### WHAT THIS TASK INVOLVES
Note each line of the entries that includes "PBEsol". Then copy those lines.

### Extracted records

Relaxed structures: BiNbO4

Films of BiNbO4 with (110) faces were cut to different thicknesses. Each has the bulk's composition, and bare surfaces. The in-plane lattice was held at the bulk's, and all atoms relaxed.

The (110) surface of BiNbO4 (Cmc21), 3.8 Å film, relaxed in r2SCAN:
12
Lattice="5.6444 0 0 0 7.8006 0 0 0 16.0752" pbc="T T F"
O 4.884 6.76 6.169
Bi 2.66 4.968 7.116
O 1.306 3.149 7.491
O 1.412 0.278 7.637
O 3.844 3.204 7.645
Nb 5.352 7.095 7.803
Nb 2.529 1.69 8.272
O 4.235 0.706 8.438
O 1.022 5.581 8.43
O 4.129 5.636 8.584
Bi 5.482 3.817 8.959
O 2.062 2.025 9.906

The (110) surface of BiNbO4 (Cmc21), 3.8 Å film, relaxed in PBEsol:
12
Lattice="5.6067 0 0 0 7.7722 0 0 0 16.0752" pbc="T T F"
O 4.774 6.699 6.21
Bi 2.694 4.979 7.124
O 1.32 3.138 7.423
O 1.392 0.275 7.614
O 3.844 3.183 7.639
Nb 5.305 7.059 7.831
Nb 2.501 1.695 8.244
O 1.04 5.571 8.437
O 4.195 0.706 8.461
O 4.123 5.615 8.652
Bi 5.497 3.774 8.951
O 1.971 2.054 9.865

The (110) surface of BiNbO4 (Cmc21), 3.8 Å film, relaxed in HSE06:
12
Lattice="5.6795 0 0 0 7.8292 0 0 0 16.0752" pbc="T T F"
O 4.987 6.798 6.123
Bi 2.67 4.93 7.118
O 1.33 3.179 7.549
O 1.341 0.359 7.694
O 3.865 3.194 7.699
Nb 5.386 7.125 7.759
Nb 2.546 1.693 8.316
O 4.181 0.629 8.381
O 1.025 5.623 8.376
O 4.17 5.639 8.526
Bi 5.51 3.888 8.958
O 2.148 2.02 9.953

The (110) surface of BiNbO4 (Cmc21), 7.6 Å film, relaxed in r2SCAN:
24
Lattice="5.6444 0 0 0 7.8006 0 0 0 19.8551" pbc="T T F"
O 5.387 6.187 6.314
Bi 2.545 4.964 7.07
O 1.278 3.226 7.432
O 3.811 3.19 7.435
O 1.123 0.516 7.637
O 3.855 0.412 7.652
Nb 5.366 7.033 7.843
Nb 2.543 1.752 8.038
O 1.082 5.591 8.66
O 4.017 5.555 8.661
Bi 5.372 3.796 9.016
O 2.537 2.017 9.8
O 5.359 7.754 10.055
Bi 2.55 5.974 10.839
O 1.195 4.215 11.194
O 3.905 4.179 11.195
Nb 5.365 0.218 11.817
Nb 2.544 2.737 12.012
O 3.945 1.454 12.218
O 1.033 1.557 12.203
O 4.1 6.544 12.423
O 0.988 6.58 12.42
Bi 5.367 4.807 12.785
O 2.565 3.583 13.541

The (110) surface of BiNbO4 (Cmc21), 7.6 Å film, relaxed in PBEsol:
24
Lattice="5.6067 0 0 0 7.7722 0 0 0 19.8551" pbc="T T F"
O 5.417 6.125 6.353
Bi 2.505 4.964 7.079
O 1.258 3.221 7.432
O 3.787 3.18 7.432
O 3.808 0.394 7.628
O 1.091 0.548 7.644
Nb 5.329 7.017 7.864
Nb 2.53 1.763 8.039
O 1.092 5.596 8.707
O 3.98 5.556 8.688
Bi 5.327 3.788 9.051
O 2.532 2.015 9.808
O 5.336 7.72 10.047
Bi 2.524 5.946 10.804
O 3.895 4.138 11.149
O 1.177 4.179 11.167
Nb 5.333 0.199 11.816
Nb 2.526 2.718 11.991
O 3.895 1.414 12.211
O 1.004 1.569 12.227
O 4.062 6.514 12.423
O 0.984 6.555 12.423
Bi 5.308 4.771 12.776
O 2.614 3.61 13.502

The (110) surface of BiNbO4 (Cmc21), 7.6 Å film, relaxed in HSE06 (doubtful):
24
Lattice="5.6795 0 0 0 7.8292 0 0 0 19.8551" pbc="T T F"
O 5.4 6.327 6.282
Bi 2.551 4.983 7.076
O 1.292 3.236 7.449
O 3.814 3.234 7.449
O 1.171 0.501 7.679
O 3.928 0.494 7.676
Nb 5.393 7.092 7.831
Nb 2.554 1.763 8.047
O 1.059 5.61 8.611
O 4.049 5.608 8.609
Bi 5.393 3.848 8.959
O 2.554 2.036 9.788
O 5.394 7.77 10.067
Bi 2.553 5.958 10.896
O 1.209 4.198 11.246
O 3.899 4.196 11.244
Nb 5.394 0.214 11.808
Nb 2.553 2.714 12.024
O 1.088 1.483 12.179
O 4.011 1.476 12.176
O 0.975 6.572 12.406
O 4.132 6.57 12.406
Bi 5.391 4.823 12.779
O 2.561 3.479 13.573

The (110) surface of BiNbO4 (Cmc21), 11.3 Å film, relaxed in r2SCAN:
36
Lattice="5.6444 0 0 0 7.8006 0 0 0 23.635" pbc="T T F"
O 4.985 6.377 6.418
Bi 2.67 5.051 7.005
O 1.325 3.175 7.179
O 1.395 0.291 7.509
O 3.839 3.316 7.471
Nb 2.471 1.825 7.943
O 4.141 0.767 8.022
Nb 5.397 7.139 7.952
O 1.119 5.527 8.537
O 4.019 5.654 8.732
Bi 5.417 3.808 9.005
O 2.079 2.191 9.642
O 5.627 7.486 10.163
Bi 2.61 5.959 10.678
O 3.798 4.071 10.942
O 1.225 4.333 11.248
O 3.707 1.232 11.604
Nb 2.553 2.723 11.754
Nb 5.375 0.231 11.881
O 0.885 1.722 12.031
O 4.047 6.422 12.387
O 0.976 6.684 12.693
Bi 5.433 4.796 12.957
O 2.805 3.269 13.472
O 4.901 0.764 13.993
Bi 2.594 6.947 14.63
O 1.197 5.101 14.903
O 3.942 5.228 15.098
O 1.319 2.187 15.613
Nb 5.293 1.129 15.692
Nb 2.575 3.616 15.683
O 4.217 2.663 16.126
O 1.017 7.439 16.164
O 4.147 7.58 16.456
Bi 5.492 5.704 16.63
O 2.162 4.378 17.217

The (110) surface of BiNbO4 (Cmc21), 11.3 Å film, relaxed in PBEsol:
36
Lattice="5.6067 0 0 0 7.7722 0 0 0 23.635" pbc="T T F"
O 4.864 6.358 6.501
Bi 2.746 5.131 7.037
O 1.298 3.185 7.205
O 1.414 0.301 7.49
O 3.821 3.336 7.49
Nb 2.452 1.87 7.952
Nb 5.384 7.168 8.011
O 4.147 0.83 8.064
O 1.138 5.563 8.578
O 4.001 5.682 8.804
Bi 5.438 3.812 9.035
O 2.016 2.197 9.658
O 5.597 7.483 10.157
Bi 2.552 5.967 10.681
O 3.769 4.042 10.965
O 1.197 4.307 11.225
O 3.628 1.188 11.588
Nb 2.523 2.709 11.739
Nb 5.327 0.234 11.896
O 0.824 1.756 12.047
O 4 6.409 12.41
O 0.966 6.674 12.67
Bi 5.355 4.749 12.954
O 2.793 3.233 13.478
O 4.819 0.747 13.977
Bi 2.635 6.904 14.6
O 1.197 5.034 14.831
O 3.942 5.153 15.057
O 1.344 2.114 15.571
Nb 2.581 3.547 15.624
Nb 5.255 1.073 15.683
O 4.218 2.642 16.145
O 1.018 7.38 16.145
O 4.101 7.531 16.43
Bi 5.55 5.585 16.598
O 2.06 4.358 17.134

The (110) surface of BiNbO4 (Cmc21), 11.3 Å film, relaxed in HSE06:
36
Lattice="5.6795 0 0 0 7.8292 0 0 0 23.635" pbc="T T F"
O 5.072 6.439 6.366
Bi 2.646 5.029 7.008
O 1.335 3.224 7.22
O 1.303 0.392 7.543
O 3.851 3.307 7.457
Nb 5.403 7.159 7.91
O 4.075 0.701 7.965
Nb 2.492 1.824 7.958
O 1.09 5.578 8.485
O 4.044 5.65 8.681
Bi 5.439 3.859 8.932
O 2.188 2.207 9.648
O 5.608 7.533 10.147
Bi 2.669 5.947 10.73
O 3.842 4.111 10.997
O 1.266 4.328 11.269
O 3.821 1.311 11.648
Nb 2.594 2.73 11.781
Nb 5.434 0.235 11.854
O 0.981 1.654 11.987
O 4.106 6.466 12.366
O 1.002 6.684 12.638
Bi 5.509 4.848 12.905
O 2.769 3.261 13.488
O 5.028 0.758 13.987
Bi 2.599 6.935 14.703
O 1.204 5.144 14.954
O 3.93 5.216 15.15
Nb 5.332 1.141 15.677
O 1.235 2.264 15.67
Nb 2.563 3.635 15.725
O 4.142 2.574 16.092
O 1.012 7.488 16.178
O 4.175 7.57 16.415
Bi 5.486 5.765 16.627
O 2.232 4.356 17.269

### RESULT OF THIS TASK
The (110) surface of BiNbO4 (Cmc21), 3.8 Å film, relaxed in PBEsol:
The (110) surface of BiNbO4 (Cmc21), 7.6 Å film, relaxed in PBEsol:
The (110) surface of BiNbO4 (Cmc21), 11.3 Å film, relaxed in PBEsol:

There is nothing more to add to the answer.